Abstract

The reaction kinetics of the oxidation and gasification of four types of model and real diesel soot (light and heavy duty vehicle engine soot, graphite spark discharge soot, hexabenzocoronene) by nitrogen oxides and oxygen have been characterized for a wide range of conditions relevant for modern diesel engine exhaust and continuously regenerating particle trapping or filter systems (0–20% O 2, 0–800 ppm NO 2, 0–250 ppm NO, 0–8% H 2O, 303–773 K, space velocities 1.3 × 10 4–5 × 10 5 h −1). Soot oxidation and NO 2 adsorption experiments have been performed in a model catalytic system with temperature controlled flat bed reactors, novel aerosol particle deposition structures, and sensitive multicomponent gas analysis by FTIR spectroscopy.

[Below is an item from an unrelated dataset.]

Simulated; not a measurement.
{"formula": "Y3Al3Cr2O12", "space_group": "Ia-3d", "property": "effective masses", "method": {"name": "r²SCAN+U without spin–orbit coupling or phonons, as the bare bands' conductivity masses, averaged over each edge's carriers at 300 K", "program": "The DFT code and BoltzTraP2 26.3.1"}, "notes": ["The distance to the next band is the least at one k-point, among the states within 0.1 eV of the edge.", "A density-of-states mass is that of one band with both spins which would hold as many carriers.", "The moments are held in their order, which a real crystal may have lost at 300 K. Another order, even of nearly the same energy, can halve or double a heavy mass.", "These masses can depend strongly on the U, and with the same U two codes differed by a quarter in one of our tests. Real carriers in such a crystal may hop as small polarons, which are left out.", "Coordinates of k are in the reciprocal axes of the conventional cell.", "The remaining notes are on the crystal's structure and ground state.", "In our tests on oxides, the gap in r²SCAN with a U missed measured ones by 0.5 eV on average, and was about as often too wide as too narrow.", "r²SCAN+U can choose the wrong magnetic order, or give one to a crystal that really has none."], "caution": "Some of these results are doubtful; see the notes after them.", "values": {"electron_mass_mₑ": 4.9, "electron_density_of_states_mass_mₑ": 7.3, "effective_density_of_conduction_states_at_300_K_per_cm3": 5e+20, "conduction_bottom_at": "near k = (0.38, 0.38, 0.03)", "distance_to_the_next_conduction_band_of_its_spin_eV": 0.0, "distance_to_the_conduction_bottom_of_the_other_spin_eV": 0.4, "hole_mass_mₑ": 3.7, "hole_density_of_states_mass_mₑ": 4.0, "effective_density_of_valence_states_at_300_K_per_cm3": 2e+20, "valence_top_at": "Γ", "distance_to_the_next_valence_band_of_its_spin_eV": 0.0, "distance_to_the_valence_top_of_the_other_spin_eV": 1.39}, "structure": {"cell": {"a": 12.14}, "sites": [["Y", "24c", 0.125, 0, 0.25], ["Al", "24d", 0.375, 0, 0.25], ["Cr", "16a", 0, 0, 0], ["O", "96h", 0.031, 0.0539, 0.6527]], "relaxed_in": "r²SCAN+U (U = 1 eV on Cr)", "starting_structure": "a calculated one from the Materials Project"}, "ground_state": {"method": "r²SCAN+U", "program": "dft", "energy_above_hull_meV_per_atom": 0, "magnetic_order": "ferromagnetic", "kind_of_order_is_decided_in_this_method": false}, "notes_on_the_results": {"notes": ["Three bands of one spin meet at the valence top, to within 5 meV.", "The remaining notes are on the crystal's structure and ground state.", "The magnetic order is undecided, since the lowest states are too close to rank with confidence.", "The gap depends on the order: in r²SCAN+U and on the same k-points, another state, with opposed spins and no net moment, has a gap that is 0.30 eV wider."], "on_the_method": {"known_error": "We have no test on magnets or on bands as narrow as its electrons' and holes', whose masses depend strongly on the functional and the U, and whose real carriers often hop as small polarons."}}, "run_times": {"this_property": ["r²SCAN+U single point with band energies, 11 runs (80 atoms, 4×4×4 k-mesh, spin-polarised): from 31 s (bands at 1 k-point) to 4.6 min (bands at 108 k-points) on 16 vCPUs (AMD EPYC), summing to 32 min.", "BoltzTraP2, band interpolation and Boltzmann transport (80 atoms, 42 bands, 166 irreducible k-points): 8 s on 4 vCPUs (Intel Xeon).", "Together these used 8.5 vCPU-hours."]}}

The experimental results have been analyzed and parameterized by means of a simple carbon mass-based pseudo-first-order rate equation, a shrinking core model, oxidant-specific rate coefficients, Langmuir–Hinshelwood formalisms (maximum rate coefficients and effective adsorption equilibrium constants), and Arrhenius equations (effective activation energies and pre-exponential factors), which allow to describe the rate of reaction as a function of carbon mass conversion, oxidant concentrations, and temperature. At temperatures up to 723 K the reaction was driven primarily by NO 2 and enhanced by O 2 and H 2O. Within the technically relevant concentration range the reaction rates were nearly independent of O 2 and H 2O variations, while the NO 2 concentration dependence followed a Langmuir–Hinshelwood mechanism (saturation above ∼200 ppm). Reaction stoichiometry (NO 2 consumption, CO and CO 2 formation) and rate coefficients indicate that the reactions of NO 2 and O 2 with soot proceed in parallel and are additive without significant non-linear interferences. The reactivity of the investigated diesel soot and model substances was positively correlated with their oxygen mass fraction and negatively correlated with their carbon mass fraction.